Make sure to get cardboard boxes. Also it is a good idea to use a reputable company who actually knows about property. Ensure you have a copy of all the formal inspection reports. Jot down pros and cons of each house you see. Numbered lists are recommended. Get contact details as well, good luck to you.

QueenOfPain · 16/05/2021 09:38

@languagelover96 I don’t think that was the crux of the matter tbh Grin

OP, I hear you, I live in a fairly large town in the Midlands, moved to the nearest big city in my late teens and stayed for some of my early twenties. But I ended up back near home as I missed being in the bosom of my family and having that ease of contact, popping round after work, mum or dad popping over to drop something off, etc. I have had many daydreams throughout my later twenties and early thirties about relocating, maybe London, maybe Brighton, maybe Glasgow. I never do it though, because I can’t truly face being so far from my family and having the at such a distance emotionally too. I actually applied and got an interview for a job on a cruise ship towards the end of 2016, and then my younger brother sadly passed away, and I knew then that I wouldn’t go for the interview and I wouldn’t ever be moving away from the town we all live in.
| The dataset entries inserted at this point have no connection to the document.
DFT results

Pb(N3)Br in Pnma by r2SCAN → net magnetization 0.00 μ_B/atom
K2TiWO6 in R3m by r2SCAN → net magnetization 0.00 μ_B/atom
trigonal CoLiCs2Br6 in P-3m1, No. 164 by r2SCAN+rVV10 → net magnetization 0.00 μ_B/atom
orthorhombic VCu2RbS4 in Ama2, No. 40 by r2SCAN+rVV10 → net magnetization 0.00 μ_B/atom
orthorhombic USr2BaN4 in Fmm2, No. 42 by r2SCAN → net magnetization 0.00 μ_B/atom
hexagonal BaNdO4B in P-6m2, No. 187 by r2SCAN (remark: 4f moments left out) → net magnetization 0.00 μ_B/atom
rhombohedral GaZr4C3 in R-3m, No. 166 by r2SCAN → net magnetization 0.00 μ_B/atom
LaBeAlSi2 in P3m1 by r2SCAN → net magnetization 0.00 μ_B/atom
monoclinic K3P4F3 in P2/m, No. 10 by r2SCAN+rVV10 → net magnetization 0.00 μ_B/atom
monoclinic ordered Hg0.5Cd0.5P2 in Pc, No. 7 by r2SCAN+rVV10 → net magnetization 0.00 μ_B/atom
orthorhombic Th2KSe6 in Immm, No. 71 by r2SCAN+rVV10 → net magnetization 0.00 μ_B/atom
tetragonal BiTlCs2Br6 in P4/m, No. 83 by r2SCAN+rVV10 → net magnetization 0.00 μ_B/atom
orthorhombic ordered Na0.5Li0.5I in Pna21, No. 33 by r2SCAN+rVV10 → net magnetization 0.00 μ_B/atom
monoclinic RuAsP in P2/m, No. 10 by r2SCAN → net magnetization 0.00 μ_B/atom
Hf3Pt3ZnSb2 in Imm2 by HSE06 → net magnetization 0.00 μ_B/atom
triclinic Ni2La2I in P-1, No. 2 by r2SCAN → net magnetization 0.00 μ_B/atom
Al2TeS2 in Imm2 by r2SCAN+rVV10 → net magnetization 0.00 μ_B/atom
orthorhombic BiAgCa in Pnma, No. 62 by r2SCAN → net magnetization 0.00 μ_B/atom
rhombohedral Cu2CsSCl in R-3m, No. 166 by HSE06 → net magnetization 0.00 μ_B/atom
K3NaH4 in Pm-3m by rev-vdW-DF2 → net magnetization 0.00 μ_B/atom
TlCuBe2Te4 in Pc by r2SCAN → net magnetization 0.00 μ_B/atom
KNaB10C2 in I4/m by r2SCAN → net magnetization 0.00 μ_B/atom
rhombohedral Pd3Ca2Li in R-3m, No. 166 by PBEsol → net magnetization 0.00 μ_B/atom
hexagonal AuBaSb in P-6m2, No. 187 by r2SCAN+rVV10 → net magnetization 0.00 μ_B/atom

An 80 mile round trip is quite significant really, it’s not a “popping round for tea after work” sort of distance is it? It’s going to be deliberate planned trips on your weekends to be able to see them, which I think by default will make the relationship more formal and less casual and relaxed if you’re not going to be able to make ad hoc visits and the day to day life sharing that we do when our families are nearby. And naturally your sisters children are going to be much closer to them if they’re on the doorstep and you’re 40 miles away.

I would think very carefully about it, are there no suitable properties nearer to home?

studybugs11 · 16/05/2021 10:01

@QueenOfPain thank you, that’s a really useful perspective for me! Must’ve been really difficult for you with all the obstacles that came up to come to a decision too.

I think the main difficulty really is that I don’t want to stay in one place all my life, but I also value family relationships. We’ll still be early 20s when we move and I feel the urge to explore other locations. It’s really tough trying to work it out.

OP posts:
MrsTulipTattsyrup · 16/05/2021 10:13

[quote studybugs11]@QueenOfPain thank you, that’s a really useful perspective for me! Must’ve been really difficult for you with all the obstacles that came up to come to a decision too.

I think the main difficulty really is that I don’t want to stay in one place all my life, but I also value family relationships. We’ll still be early 20s when we move and I feel the urge to explore other locations. It’s really tough trying to work it out.[/quote]
I know it goes against the grain but I’d resist buying at the moment (especially if you can only afford shared ownership) and try living in different places by renting. What you want now in your early 20s might be very different in 3, 5 or 10 years’ time.

You are free to explore different places and ways of life at the moment. I had a ball living in London and two other cities in my 20s, as I shifted around in my career (and still maintained a really close relationship with my family!), and then gradually moved closer to family once I was settled and had my now DH on the scene. We’re minutes from my parents now and half an hour from the ILs, and that suits us brilliantly.

Spend some time finding out who you are and what you want. You are very young to be making ‘forever’ decisions. Closeness to family doesn’t have to depend on proximity.

QueenOfPain · 16/05/2021 10:14

I was going to say that renting now and trying a new place whilst early twenties would be a good idea!